THE TASK> In one or two sentences, explain why the author of the Cluster Management Project post thinks that using such a project looks like the only way to apply custom configuration to the Gitlab managed Ingress application.

(SOURCE DOCUMENT Opens)

Cluster Management Project - This job failed because the necessary resources were not successfully created

Context

  • Using Gitlab.com
  • My ultimate goal is to apply custom configuration via helm values file to the Gitlab managed Ingress application. If any of the below is not the best way to achieve that please do say.
  • AFAICT it looks like the only way to do this is by using a Cluster Management Project (CMP) as it has the admin level permissions required to administer Gitlab managed apps.
  • Following the instructions here, adding a CMP works fine but when trying to deploy the application from the Cluster Application Project (CAP - configured to use AutoDevOps) the pipeline fails (or seemingly doesn’t even start) with the error This job failed because the necessary resources were not successfully created.
  • The troubleshooting link on this pipeline error page suggests a namespace or service account creation failed but don’t know of any way to debug this (there are no logs shown and no k8s events on the cluster).

(SOURCE DOCUMENT Closes)
(SUPPLIED DATA Opens)

Ni 6.122 6.342 9.008
Ni -1.227 6.355 8.988
Ni 1.242 6.357 8.989
Ni -2.445 8.476 8.993
Ni 2.476 8.474 9.018
Ni 4.907 8.472 8.994
Ni 6.187 3.508 10.893
Ni 2.416 5.652 10.937
Ni 0.011 1.424 10.952
Ni 2.462 1.387 10.958
Ni 4.941 1.398 10.971
Ni 7.372 1.401 10.975
Ni -1.206 3.523 10.974
Ni 1.211 3.524 10.951
Ni -2.414 5.63 10.965
Ni 0.006 5.649 10.975
Ni -3.621 7.778 10.98
Ni -1.192 7.767 10.962
Ni 1.223 7.773 10.973
Ni 3.684 7.758 11.038
Ni 3.651 3.51 11.172
Ni 4.913 5.682 11.16
C 4.452 6.777 12.811
H 3.707 7.654 12.763
Al 5.206 3.913 12.895
H 2.157 3.835 13.03
H -3.553 8.035 13.026
H 2.452 1.389 13.219
C 3.15 3.438 13.29
H 3.847 6.118 13.449
C -4.161 7.319 13.609
C 3.017 2.043 13.897
H -3.479 6.526 13.919
H -1.769 3.112 14.009
H 3.981 1.55 14.056
H 3.435 4.15 14.092
H -1.823 4.857 14.098
H -4.488 7.87 14.499
C -2.176 3.945 14.59
C 6.096 3.882 14.65
H 2.478 2.059 14.851
H 5.779 2.959 15.153
H 5.702 4.697 15.271
H -1.721 3.91 15.584

A slab (AlC6H15Ni64, net moment 49.2 μB), relaxed in r2SCAN+rVV10 with the first 32 atoms held:
86
Lattice="9.8011 0 0 -4.9006 8.488 0 0 0 27" pbc="T T F"
Ni 0 1.415 5
Ni 2.45 1.415 5
Ni 4.901 1.415 5
Ni 7.351 1.415 5
Ni -1.225 3.537 5
Ni 1.225 3.537 5
Ni 3.675 3.537 5
Ni 6.126 3.537 5
Ni -2.45 5.659 5
Ni 0 5.659 5
Ni 2.45 5.659 5
Ni 4.901 5.659 5
Ni -3.675 7.781 5
Ni -1.225 7.781 5
Ni 1.225 7.781 5
Ni 3.675 7.781 5
Ni 1.225 0.707 7.001
Ni 3.675 0.707 7.001
Ni 6.126 0.707 7.001
Ni 8.576 0.707 7.001
Ni 0 2.829 7.001
Ni 2.45 2.829 7.001
Ni 4.901 2.829 7.001
Ni 7.351 2.829 7.001
Ni -1.225 4.951 7.001
Ni 1.225 4.951 7.001
Ni 3.675 4.951 7.001
Ni 6.126 4.951 7.001
Ni -2.45 7.073 7.001
Ni 0 7.073 7.001
Ni 2.45 7.073 7.001
Ni 4.901 7.073 7.001
Ni -1.21 2.115 8.99
Ni 1.221 2.103 9.003
Ni 3.684 2.123 8.988
Ni 6.152 2.106 9.016
Ni -2.432 4.234 8.986
Ni 0.016 4.246 9.008
Ni 2.458 4.244 8.965
Ni 4.904 4.24 8.987
Ni -1.195 6.349 9.02
Ni -3.666 6.361 8.982
Ni 1.227 6.351 9.003
Ni 3.69 6.383 8.992
Ni -2.44 8.483 8.989
Ni 0.02 8.475 8.993
Ni 2.465 8.475 8.991
Ni 4.901 8.484 8.998
Ni 1.266 3.507 10.94
Ni -1.219 3.551 10.95
Ni 2.495 5.661 10.926
Ni 0.05 1.401 11.026
Ni 2.485 1.4 10.976
Ni 4.905 1.41 10.979
Ni 7.338 1.4 11.027
Ni 3.693 3.532 10.985
Ni 6.133 3.531 10.97
Ni -2.456 5.644 10.958
Ni 4.924 5.655 10.962
Ni -3.624 7.75 10.961
Ni -1.212 7.789 10.968
Ni 1.215 7.761 10.963
Ni 3.695 7.794 11.045
Ni 0.019 5.64 11.2
C 8.6 0.651 12.613
H -0.328 1.345 12.813
H 7.715 1.331 12.816
Al 1.557 4.806 12.916
H -0.97 6.357 12.998
H -1.699 4.035 13.467
C -0.259 5.661 13.47
H 4.116 3.131 13.749
H 2.82 7.498 13.746
H 4.581 7.466 13.706
C 3.713 8.125 13.768
H 4.577 4.812 13.927
C -1.045 4.552 14.18
H 0.264 6.311 14.189
C 4.005 4.007 14.4
H -0.399 3.792 14.631
C 2.535 4.386 14.581
H 8.643 0.153 14.735
H -1.68 4.952 14.976
H 2.002 3.571 15.086
H 4.494 3.769 15.35
H 2.444 5.251 15.25

A slab (AlC6H15Ni64, net moment 38.7 μB), relaxed in rev-vdW-DF2 with the first 32 atoms held:
86
Lattice="9.8913 0 0 -4.9457 8.5661 0 0 0 27.2484" pbc="T T F"
Ni 0 1.428 5.046
Ni 2.472 1.428 5.046
Ni 4.946 1.428 5.046
Ni 7.419 1.428 5.046
Ni -1.236 3.57 5.046
Ni 1.236 3.57 5.046
Ni 3.709 3.57 5.046
Ni 6.182 3.57 5.046
Ni -2.473 5.711 5.046
Ni 0 5.711 5.046
Ni 2.473 5.711 5.046
Ni 4.946 5.711 5.046
Ni -3.709 7.853 5.046
Ni -1.236 7.853 5.046
Ni 1.236 7.853 5.046
Ni 3.709 7.853 5.046
Ni 1.236 0.714 7.065
Ni 3.709 0.714 7.065
Ni 6.182 0.714 7.065
Ni 8.655 0.714 7.065
Ni 0 2.855 7.065
Ni 2.472 2.855 7.065
Ni 4.946 2.855 7.065
Ni 7.419 2.855 7.065
Ni -1.236 4.997 7.065
Ni 1.236 4.997 7.065
Ni 3.709 4.997 7.065
Ni 6.182 4.997 7.065
Ni -2.473 7.138 7.065
Ni 0 7.138 7.065
Ni 2.473 7.138 7.065
Ni 4.946 7.138 7.065
Ni -1.231 2.141 9.073
Ni 1.24 2.141 9.076
Ni 3.716 2.132 9.071
Ni 6.19 2.14 9.075
Ni -2.465 4.298 9.098
Ni 0.004 4.294 9.094
Ni 2.477 4.28 9.067
Ni 4.954 4.282 9.067
Ni -3.678 6.414 9.105
Ni -1.23 6.392 9.146
Ni 1.219 6.412 9.1
Ni 3.716 6.423 9.062
Ni -4.935 8.557 9.071
Ni -2.47 8.558 9.055
Ni 0.008 8.557 9.056
Ni 2.473 8.556 9.072
Ni -1.233 3.538 11.044
Ni 2.507 5.714 11.045
Ni 4.931 5.712 11.047
Ni -1.232 7.89 11.027
Ni 0.005 1.416 11.074
Ni 2.481 1.423 11.071
Ni 4.951 1.422 11.073
Ni 7.424 1.415 11.074
Ni 1.255 3.54 11.061
Ni 6.178 3.542 11.055
Ni 3.718 3.552 11.058
Ni -3.699 7.871 11.067
Ni 1.236 7.866 11.066
Ni 3.715 7.861 11.057
Ni -2.518 5.687 11.327
Ni 0.067 5.677 11.304
Al -1.189 6.682 13.047
H 0.749 4.104 13.085
H 6.782 4.189 13.186
C 0.514 5.178 13.276
C -2.938 5.277 13.329
H 4.819 5.713 13.279
H 2.619 5.75 13.295
H 3.95 1.197 13.889
C 1.722 5.848 13.935
C 5.7 5.933 13.912
H 5.776 7.029 13.973
H -0.275 5.032 14.052
H -2.176 5.225 14.148
H 1.578 6.925 14.105
H 5.522 0.498 14.281
C 4.475 0.559 14.62
C -1.128 7.741 14.723
H 1.964 5.373 14.903
H 5.474 5.542 14.921
H -2.17 7.853 15.07
H -0.619 7.135 15.496
H 4.471 1.089 15.587

A slab (AlC6H15Ni64, net moment 38.5 μB), relaxed in vdW-DF2 with the first 32 atoms held:
86
Lattice="10.2343 0 0 -5.1172 8.8632 0 0 0 28.1934" pbc="T T F"
Ni 0 1.478 5.221
Ni 2.558 1.478 5.221
Ni 5.118 1.478 5.221
Ni 7.676 1.478 5.221
Ni -1.279 3.693 5.221
Ni 1.279 3.693 5.221
Ni 3.837 3.693 5.221
Ni 6.397 3.693 5.221
Ni -2.558 5.909 5.221
Ni 0 5.909 5.221
Ni 2.558 5.909 5.221
Ni 5.118 5.909 5.221
Ni -3.837 8.125 5.221
Ni -1.279 8.125 5.221
Ni 1.279 8.125 5.221
Ni 3.837 8.125 5.221
Ni 1.279 0.738 7.31
Ni 3.837 0.738 7.31
Ni 6.397 0.738 7.31
Ni 8.955 0.738 7.31
Ni 0 2.954 7.31
Ni 2.558 2.954 7.31
Ni 5.118 2.954 7.31
Ni 7.676 2.954 7.31
Ni -1.279 5.17 7.31
Ni 1.279 5.17 7.31
Ni 3.837 5.17 7.31
Ni 6.397 5.17 7.31
Ni -2.558 7.386 7.31
Ni 0 7.386 7.31
Ni 2.558 7.386 7.31
Ni 5.118 7.386 7.31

(SUPPLIED DATA Closes)

EXPECTED ANSWER> A Cluster Management Project has the admin level permissions required to administer Gitlab managed apps, so as far as the author can tell, it is the only way to apply the custom configuration.